Voldemort is a distributed data store designed to support fast, scalable read/write loads. It was not designed specifically with batch computation in mind, but it supports a pluggable architecture which allows the support of multiple storage engines in the same framework. This allows us to integrate a fast, fault-tolerant online storage system, with the heavy offline data crunching running on Hadoop.

Key Features

• Data is automatically replicated over multiple servers.
• Data is automatically partitioned so each server contains only a subset of the total data
• Server failure is handled transparently
• Pluggable serialization is supported to allow rich keys and values including lists and tuples with named fields
• Data items are versioned to maximize data integrity in failure scenarios without compromising availability of the system
• Each node is independent of other nodes with no central point of failure or coordination
• Good single node performance: you can expect 10-20k operations per second depending on the machines, the network, the disk system, and the data replication factor

Comparison to relational databases:
Voldemort is not a relational database. Nor is it an object database that attempts to transparently map object reference graphs. Nor does it introduce a new abstraction such as document-orientation.
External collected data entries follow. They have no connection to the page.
First-principles data

crystal & space group & system & method & remark & result \\
\hline
clean (100)-oriented TiN surface & - & MoF6 adsorbed on a full inhibitor layer of butanal (bound by butanal → C4H7O* + ½ H2; 5.6 per nm²), lateral cell area 1.78 nm², under 10 Pa of gas & transition-state theory on optB88-vdW//r2SCAN+rVV10 & not checked against measurements; it binds more strongly between the inhibitors; the adsorbed precursor is ionized, so this holds only at about one per cell; with estimated vibrations & lg θ$_{eq}$ for molecular adsorption at 400 °C, with no reactions considered -2.0 \\
clean Si(001)-2×1 with rebonded SB steps & - & reaction Si3H8(g) → SiH(SiH3)2* + H* (dissociative adsorption) at two neighbouring rebonded atoms at a step's foot (bare Si and bare Si), 4.73 nm² cell & transition-state theory on rev-vdW-DF2//r2SCAN+rVV10 & r2SCAN+rVV10 missed its lab check on barriers; other bonds change too; the steps were kept buckled, though a level form with spins is lower in some methods & log₁₀ of the rate of crossing the barrier from the gas, per free site, in s⁻¹, at p = 1 Torr and T = 600 °C 4.4; log₁₀ of the rate of crossing the barrier from the gas, per free site, in s⁻¹, at p = 1 Torr and T = 800 °C 3.8; log₁₀ of the rate of crossing the barrier from the gas, per free site, in s⁻¹, at p = 1 Torr and T = 1000 °C 3.4; log10[k(400 °C)/s⁻¹], starting from the adsorbed state 11.7; log10[k(600 °C)/s⁻¹], starting from the adsorbed state 11.9; log10[k(800 °C)/s⁻¹], starting from the adsorbed state 12.1 \\
SiCl$_2$(CH$_3$)$_2$ adsorbed on the Cu (111) facet & - & - & r2SCAN+rVV10//rev-vdW-DF2 & the same calculation in rev-vdW-DF2 missed its lab check on binding energies & harmonic-oscillator adsorption free energy at 10 Pa, 200 °C 0.64 eV; harmonic-oscillator adsorption free energy at 10 Pa, 300 °C 0.87 eV; harmonic-oscillator adsorption free energy at 10 Pa, 400 °C 1.10 eV \\
one Zn atom on free-standing monolayer 1H-MoSe2 with one Se vacancy in the upper face & - & - & r2SCAN+rVV10 & this method missed its lab check & −ΔE$_{ads}$ at the most stable site, relative to the free atom 1.34 eV; energy at the top of the pass-through barrier, relative to the atom far from the sheet 2.52 eV; energy of the Zn atom at its global minimum site, bulk Zn as reference 0.35 eV; energy at the through-sheet saddle point with respect to bulk zinc 4.21 eV; energy at the most stable site relative to an adatom on the pristine sheet -1.14 eV; transition-state energy for passing through the sheet, relative to an adatom on the pristine sheet 2.72 eV \\
3C-silicon carbide & - & migration of the Ar interstitial, path: the lowest for long-range travel, charge 0 & HSE06 & not checked against measurements & lowest eigenvalue of the saddle-point elastic dipole tensor relative to the orientation-averaged ground state (positive for lattice expansion) -12.4 eV; middle principal value of the elastic dipole difference between the transition state and the orientational average of the ground state, positive for expansion 2.3 eV; largest principal value of the saddle-point elastic dipole tensor relative to the orientationally averaged ground-state dipole tensor (positive for lattice expansion) 23.3 eV \\
bare Si(100), with buckled dimers (p(2×2)) versus amorphous SiO2 with 4.1 OH per nm² & - & initial uptake of SiH3Cl with no inhibitor, precursor at 10 Pa & transition-state theory on optB88-vdW//r2SCAN+rVV10 (no better than guessing on published processes) & r2SCAN+rVV10 missed its lab check on sticking probabilities; first steps on ideal surfaces, not a film's selectivity; one patch of a glass that a learned potential made; the slab has a lower form; this approach missed its lab check on selectivity & common logarithm of the uptake rate on bare Si normalized to that on SiO$_2$ at 400 °C 5.8; common logarithm of the uptake rate on bare Si normalized to that on SiO$_2$ at 500 °C 5.0; common logarithm of the uptake rate on bare Si normalized to that on SiO$_2$ at 600 °C 3.7 \\
second transition state in the aqueous cleavage of the Si-O bond of Si(OSiH3)2F-OSiH3 (a cluster model of SiO2) by water (helped by NH4⁺) & - & 3 further explicit waters, etchant at 1 mol/L, associative path; at this point: H transfer & B3LYP-D4/C-PCM & - & Si–O distance to the leaving group 1.657 Å; abs(ν$_{imag}$) 451 cm⁻¹ \\
cubic scandium trialuminide & Pm-3m, cubic & Mo substituting for Al at the (111) antiphase boundary, fault vector 1/2[1-10] & r2SCAN (VASP) & - & relaxation volume far from the fault 1.9 Å3 \\
bare MgO(100) & - & recoil ejection of O from the surface, kick 25° from the outward normal at a random open azimuth to the O atom, which has 5 O-Mg bonds to the surface and is outermost, 1.41 nm² cell at 0 K & RPBE on r2SCAN geometries & not checked against measurements & unrelaxed removal energy of neutral O (all atoms fixed) 8.68 eV \\
bare Ru(0001) slab & - & reaction Hf(NMe2)4 → C8H23HfN4* + H* (by C-H scission; Hf(NMe2)4 = tetrakis(dimethylamido)hafnium) at a full inhibitor layer of C6H6 (bound by C6H6 → C6H6*; 2.5 per nm²), less one molecule per cell,, lateral cell area 1.57 nm², under 10 Pa of gas & transition-state theory on rev-vdW-DF2//r2SCAN+rVV10 & not checked against measurements; an unconfirmed saddle; no path to this product was searched; the inhibitors move aside, over an unknown barrier; with estimated vibrations & lg(k$_{rev}$/s⁻¹), T = 250 °C 2.4 \\
uncovered (111) face of CoSi$_2$ with a terminal silicon–cobalt–silicon trilayer & - & N atom (bonded to O, and to 2 Si and Co of the surface) of intact adsorbed NO, 0.91 nm⁻² coverage & PBEsol ΔSCF on r2SCAN+rVV10 geometries & its lab check passed, but had no case like this & N 1s binding energy (referenced to the Fermi level, calibrated to one measured line) 399.17 eV \\
non-crystalline SiO$_2$ with 4.1 surface OH groups per square nanometer & - & reaction [C4H12NSi]* + Mo(CO)6 → [C4H12NSi]Mo(CO)5* + CO at a full inhibitor layer of bis(dimethylamino)dimethylsilane (bound by SiMe2(NMe2)2 + H* → SiC4H12N* + C2H7N; 2.1 per nm²), less one molecule per cell,, simulation cell cross-section 1.45 nm² & rev-vdW-DF2//r2SCAN+rVV10 & not checked against measurements; one patch of a glass that a learned potential made; the reference layer relaxed to a lower form; the slab has a lower form & energy change of reaction from isolated reactants to adsorbed products 0.46 eV; reaction energy from the separated reactants to the separated products 0.64 eV \\
one Ti atom on free-standing monolayer h-BN with a single B vacancy, at 4% biaxial tension & - & - & HSE06+rVV10 on r2SCAN+rVV10 geometries & the same calculation in r2SCAN+rVV10 missed its lab check & −ΔE$_{ads}$ at the most stable site, relative to the free atom 11.92 eV; energy at the top of the pass-through barrier, relative to the atom far from the sheet -11.43 eV; energy at the most stable site relative to an adatom on the pristine sheet -11.02 eV; transition-state energy for passing through the sheet, relative to an adatom on the pristine sheet -10.53 eV \\
hydroxylated monoclinic HfO2(001), with 7.6 bridging OH per nm², after replacing 3.8 OH per nm² by F & - & 1.05 nm² cell & r2SCAN+rVV10 & - & ΔE$_{vac}$ vs. the unmodified surface (referenced to the potential deep in the slab) 0.78 eV \\
gaseous NS & - & name: nitrogen monosulfide & ωB97X-D3(BJ) & - & Hirshfeld partial charge on nitrogen -0.18 e; Hirshfeld partial charge on sulfur 0.18 e; Hirshfeld spin on N 0.56; Hirshfeld spin on S 0.44 \\
the gas-phase reaction Ru(C6H6)(tmm) → Ru(C6H6) + tmm & - & tmm: trimethylenemethane & rev-vdW-DF2//PBE0-D3(BJ) & not checked against measurements; a species has a lower, rearranged form & molar reaction enthalpy at 298 K 518.0 kJ/mol \\
sapphire (alumina) & - & Cu$_{\mathrm{i}}$–C$_{\mathrm{O}}$, defect charge -1, C1 point symmetry & HSE06 at r2SCAN's lattice & - & average distance between the defect C atom and 3 neighboring Al atoms 1.885 Å \\
adsorbed CH$_3$ on clean RuAl(110) & - & coverage 1.00 × 10¹⁴ cm⁻², molecular state & RPBE & - & shortest bond from adsorbate C to surface Ru 2.32 Å \\
the gas-phase dissociative electron attachment e⁻ + SnH2Br2 → SnHBr2⁻ + H & - & - & CCSD(T)//ωB97X-D3(BJ) & not checked against measurements & thermochemical threshold at 0 K -0.32 eV \\
MoSSe/WSe$_2$ van der Waals bilayer (AbA CbC, upper layer ordered S-Mo-Se from the interface) & - & stacking listed bottom to top, anions in uppercase, layers strained to a common in-plane lattice constant & r2SCAN+rVV10 & not checked against measurements & valence band edge E$_v$(K) relative to the vacuum above the top surface -4.695 eV; projected weight of the highest-energy valence band state on layer 1 from the bottom 100 %; projected weight of the highest-energy valence band state on layer 2 from the bottom 0.00 %; K-point conduction-band minimum (CBM) measured from the upper-surface vacuum level -4.003 eV; proportion of the conduction-band-edge state localised in layer 1 from the bottom 0.00 %; proportion of the conduction-band-edge state localised in layer 2 from the bottom 100 % \\
the gas-phase dissociative electron attachment e⁻ + AlH2(vinyl) → AlH(vinyl) + H⁻ & - & - & ωB97M-V//ωB97X-D3(BJ) & not checked against measurements & thermochemical threshold at 0 K 2.93 eV \\
amorphous gallium zinc oxide with an atomic Ga:Zn ratio of 1:5 & - & O atom (bonded to 2 Ga and 1 Zn; 3.82 Å from the defect) at an O vacancy (charge 0; the missing O was bonded to 4 Zn; nearest metals Zn at 1.5 Å, Zn at 1.6 Å, Zn at 2.3 Å, Zn at 2.4 Å and Zn at 3.6 Å) & LAK on r2SCAN geometries & such values missed their lab check; a learned potential made the glass & ¹⁷O quadrupolar coupling constant C_Q 4.91 MHz \\
Nb5Ga3 & I4/mcm & r2SCAN structure & r2SCAN+SOC & - & ⟨v$_F$⟩ 3.38 ×10⁵ m/s \\
B in place of one Si atom 0.4 Å below the Sc-terminated ScSi(010) surface & - & axes c < a < b & rev-vdW-DF2 & run without spin, though it may be magnetic & vertical position of B above the clean surface's outermost atoms -0.78 Å; off-center displacement of B 0.38 Å; d$_{min}$(B–Si) 2.16 Å; Bader effective charge of B -1.73 e; maximum atomic displacement d$_{max}$ in the host 0.16 Å \\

It is basically just a big, distributed, persistent, fault-tolerant hash table. For applications in this space, arbitrary in-database joins are already impossible since all the data is not available in any single database. A typical pattern is to introduce a caching layer which will require hashtable semantics anyway. For these applications Voldemort offers a number of advantages:

• Voldemort combines in memory caching with the storage system
• Unlike MySQL replication, both reads and writes scale horizontally
• Data portioning is transparent, and allows for cluster expansion without rebalancing all data
• Data replication and placement is decided by a simple API
• The storage layer is completely mockable so development and unit testing can be done against a throw-away in-memory storage system without needing a real cluster

HADOOP and VOLDEMORT 

1. Construct step: Voldemort runs an extra MapReduce job to transform the output of a Hadoop job into a highly-optimized custom data and index format, saving the results onto HDFS.
2. Pull step: Voldemort pulls the data and indexes from HDFS.
3. Swap step: the indexes are memory mapped for serving, leveraging the operating system’s page cache to provide quick lookups.